How many children have been sold in the time I have taken to write this?  How many have been sold in the time it has taken you to read it?

Seeing Savannah in trafficking pictures is hard, but I am inordinately proud of her willingness to do it.  What can you do?  What will you do?

  • You can become a sponsor for the film.
  • If you are in the DFW area you can come to a fundraiser on Friday night.

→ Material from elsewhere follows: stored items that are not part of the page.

Calculated properties

ordered In0.5Ga0.25Al0.25P (R3m), -1.6% biaxial strain in the (0001) plane / r²SCAN / cell volume per atom 22.4 Å³/atom
PoBiBr (P3m1), +2% uniaxial strain along [11-20] / PET-MAD-S 1.6+D3(BJ) (machine-learned potential) / cell volume per atom 35.4 Å³/atom
Mg2ZnAs2 (magnesium zinc arsenide) (Ibam) / r²SCAN / cell volume per atom 19.7 Å³/atom
Zr-Fe-Ni-Bi compound Zr4FeNiBi2 (Pm) / N12 / cell volume per atom 20.3 Å³/atom
Ag3Pd3InSb (silver palladium indium antimonide) (Imm2), -1.2% biaxial strain in the (010) plane / GGA-PBEsol / cell volume per atom 16.8 Å³/atom
Sr-Au-Al-Pb compound Sr2Au3AlPb4 (P-4m2) / GGA-PBEsol / cell volume per atom 26.6 Å³/atom
Pt (R-3m), -2% biaxial strain in the (0001) plane / HSE / cell volume per atom 14.9 Å³/atom; vs expt.: unstrained Pt (Fm-3m): volume 15.08 Å³/atom (diffraction)
ordered Cs0.5Rb0.5VN2 (F-43m), -1.2% biaxial strain in the (001) plane / r²SCAN / cell volume per atom 17.6 Å³/atom
Li-Zr-Co-Pb compound LiZrCoPb (F-43m) / PET-OMat-S (machine-learned potential) / cell volume per atom 16.4 Å³/atom
UNCl (P4/nmm) / vdW-DF2 / cell volume per atom 19.7 Å³/atom; vs expt.: volume 17.97 Å³/atom (diffraction)
Ca2NbO3 (calcium niobium oxide) (C2/m) / PET-OMat-S (machine-learned potential) / cell volume per atom 12.7 Å³/atom
Ti3NbSi2 (titanium niobium silicide) (Fmm2) / GGA-PBEsol / cell volume per atom 15.3 Å³/atom
Zr3Co2NiSi3 (P3m1) / GGA-PBEsol / cell volume per atom 16.2 Å³/atom
LaCuSe3 (lanthanum copper selenide) (R-3c) / LDA / cell volume per atom 21.0 Å³/atom
Fe2Co7Pt3 (Cm) / SevenNet-0 (machine-learned potential) / cell volume per atom 12.3 Å³/atom
Nb (Im-3m), -0.8% biaxial strain in the (110) plane / MACE-MPA-0 (machine-learned potential) / cell volume per atom 18.2 Å³/atom; vs expt.: unstrained Nb (Im-3m): volume 18.07 Å³/atom (diffraction)
Y-Ag-Pb compound YAgPb (P63/mmc) / HSE12s+SOC / cell volume per atom 24.8 Å³/atom
W2MoS5Te (P3m1) / GFN1-xTB (tight binding) (remark: doubtful: it relaxed to a cell whose proportions differ from the given one's by over 8%) / cell volume per atom 17.4 Å³/atom
Ag-In-Sn compound Ag8InSn2 (C2/m) / HSE03 / cell volume per atom 19.4 Å³/atom
Co-Ni compound CoNi4 (I4/mmm) / r2SCAN+rVV10 / cell volume per atom 10.4 Å³/atom
Eu2PBr (R-3m), +1% uniaxial strain along [11-20] / SevenNet-0 (machine-learned potential) / cell volume per atom 29.7 Å³/atom; vs expt.: unstrained Eu2PBr (R-3m): volume 30.39 Å³/atom (diffraction)
NiPbCl6 (R-3) / HSE / cell volume per atom 24.9 Å³/atom
ordered Na0.25Li0.75O (P1), Cm order / GGA-PBEsol (remark: doubtful: the cells may differ in a second way, such as a distortion that only some of them made, so their differences needn't come from the stated change) / cell volume per atom 10.2 Å³/atom
HgCd5SSe5 (P3m1) / Stillinger-Weber (force field) / cell volume per atom 27.2 Å³/atom
Ti-Mo-Al-Ni compound Ti2Mo8AlNi (P-1), at 9 GPa / EAM (force field) / cell volume per atom 15.0 Å³/atom
ordered Zr0.5Hf0.5O2 (R-3m) / SevenNet-l3i5 (machine-learned potential) / cell volume per atom 11.1 Å³/atom
Ruddlesden-Popper TiSr2O4 (I4/mmm), +1.5% uniaxial strain along [110] / PET-OMat-S (machine-learned potential) / cell volume per atom 14.1 Å³/atom; vs expt.: unstrained TiSr2O4 (I4/mmm): volume 13.58 Å³/atom (diffraction)
ScTi5N6 (scandium titanium nitride) (C2/m), at 4 GPa / r²SCAN / cell volume per atom 9.7 Å³/atom
WTaS2Se2 (P-3m1) / HSE06+D3(BJ) / cell volume per atom 18.6 Å³/atom
cubic antiperovskite Sr3SiO (Pm-3m) / SCAN / cell volume per atom 25.5 Å³/atom; vs expt.: Sr3SiO (Pnma): volume 25.54 Å³/atom (diffraction)
FeSbTe (P21/c), +2.25% uniaxial strain along [100] / PET-OMAD-S (machine-learned potential) / cell volume per atom 20.1 Å³/atom
β1-AlCu3, +0.75% biaxial strain in the (110) plane / EAM (force field) / cell volume per atom 11.3 Å³/atom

DFT results

compound & space group & system & functional & remark & substitution energy [eV] \\
\hline
InAl3B2As6 & No. 1 & Ge-on-B substitution (site 1 of 2), 1 of 4 replaced & PBEsol & - & -1.24 \\
zircon lutetium orthovanadate & - & Cd-on-Lu substitution, 1 of 8 replaced & PBEsol & - & 8.97 \\
TaIr2 & Pnma & Nb substituting for Ta, 1 in 8 & PBEsol & - & 0.22 \\
stannite Cu2ZnGeS4 & I-42m & Sc substituting for Cu, 1 in 8 & r²SCAN & - & -0.96 \\
Ti4Co & No. 87 & Ir-on-Co substitution, 1 of 5 replaced & PBEsol & - & -1.33 \\
Ba4Au3Zn & Pmm2 & In substituting for Zn, 1 in 4 & PBEsol & - & -0.36 \\
RhCo3Sb12 & No. 148 & Pb-on-Sb substitution (next to 1 Co, 1 Rh and 2 Sb), 1 of 24 replaced & HSE06 & doubtful & 1.20 \\
Ta2WGe6 & C222 & Bi substituting for Ge (next to 5 Ge, 2 Ta and 3 W), 1 in 24 & r2SCAN+rVV10 & - & 2.50 \\
WCoPt2 & I4/mmm & Zr substituting for W, 1 in 9 & r2SCAN+rVV10 & - & -2.89 \\
CV2 & No. 164 & Ir-on-vanadium substitution, 1 of 18 replaced & r2SCAN+SOC & - & 0.94 \\
Nb2CSi & P63/mmc & Hf substituting for Nb, 1 in 16 & AM05 & doubtful: it includes the strain energy of another functional's geometry & -0.45 \\
Na2CdSTe & No. 156 & Zn-on-Cd substitution, 1 of 9 replaced & PET-OMAD-S (machine-learned potential) & - & 0.00 \\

Simulation summary

Compound & Case & Theory & Remark & Result \\
\hline
oxygen interstitial in melt-quenched amorphous InGaZnO$_4$ (270 K/ps) & at a site where it rests at charge 0 as a peroxide ion, with O bonded to Ga at 1.90 Å, Ga at 2.04 Å, and O bonded to In at 2.31 Å, Zn at 2.31 Å, In at 2.63 Å & HSE06 hybrid DFT & a learned potential made the glass; not checked against measurements, and a related check on crystals missed; a single hole may be bound too weakly; one site in one model & E$_{CBM}$ - E(0/-) 0.34 eV; E$_{CBM}$ - E(-/2-) 1.51 eV; E(0/-) - E$_{VBM}$ 2.10 eV; E(-/2-) - E$_{VBM}$ 0.93 eV \\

No matter what you do or don’t do, hug your priceless children and thank God they aren’t the ones living in the nightmare of slavery.

3 Comments

  1. Ashana M

    June 12, 2013 at 5:54 pm

    I think what’s harder to fathom is that sometimes trafficking doesn’t look like this. I was trafficked. I was fed and clothed. I was quiet, but I concealed my terror most of the time. I went to public schools. I went to the grocery store with my mom. I went to church. No one knew. Traffickers look like everyone else, and sometimes so do trafficked children.

    Reply
    • Holly Holladay

      June 12, 2013 at 6:12 pm

      Excellent point, Ashana and I absolutely agree! Thank you for pointing out what I failed to make clear, and thank you for stopping by to read. 🙂

      I wish you the best!

      Reply
  2. Philipa

    June 14, 2013 at 10:17 am

    Wow. Holly this is powerful… In these photos, I believe Savannah captured the emotional pain and torment any kind of trafficking brings. Something I can only begin to fathom.

    You are a beautiful and captivating writer Holly 🙂 thanks for sharing your heart with us!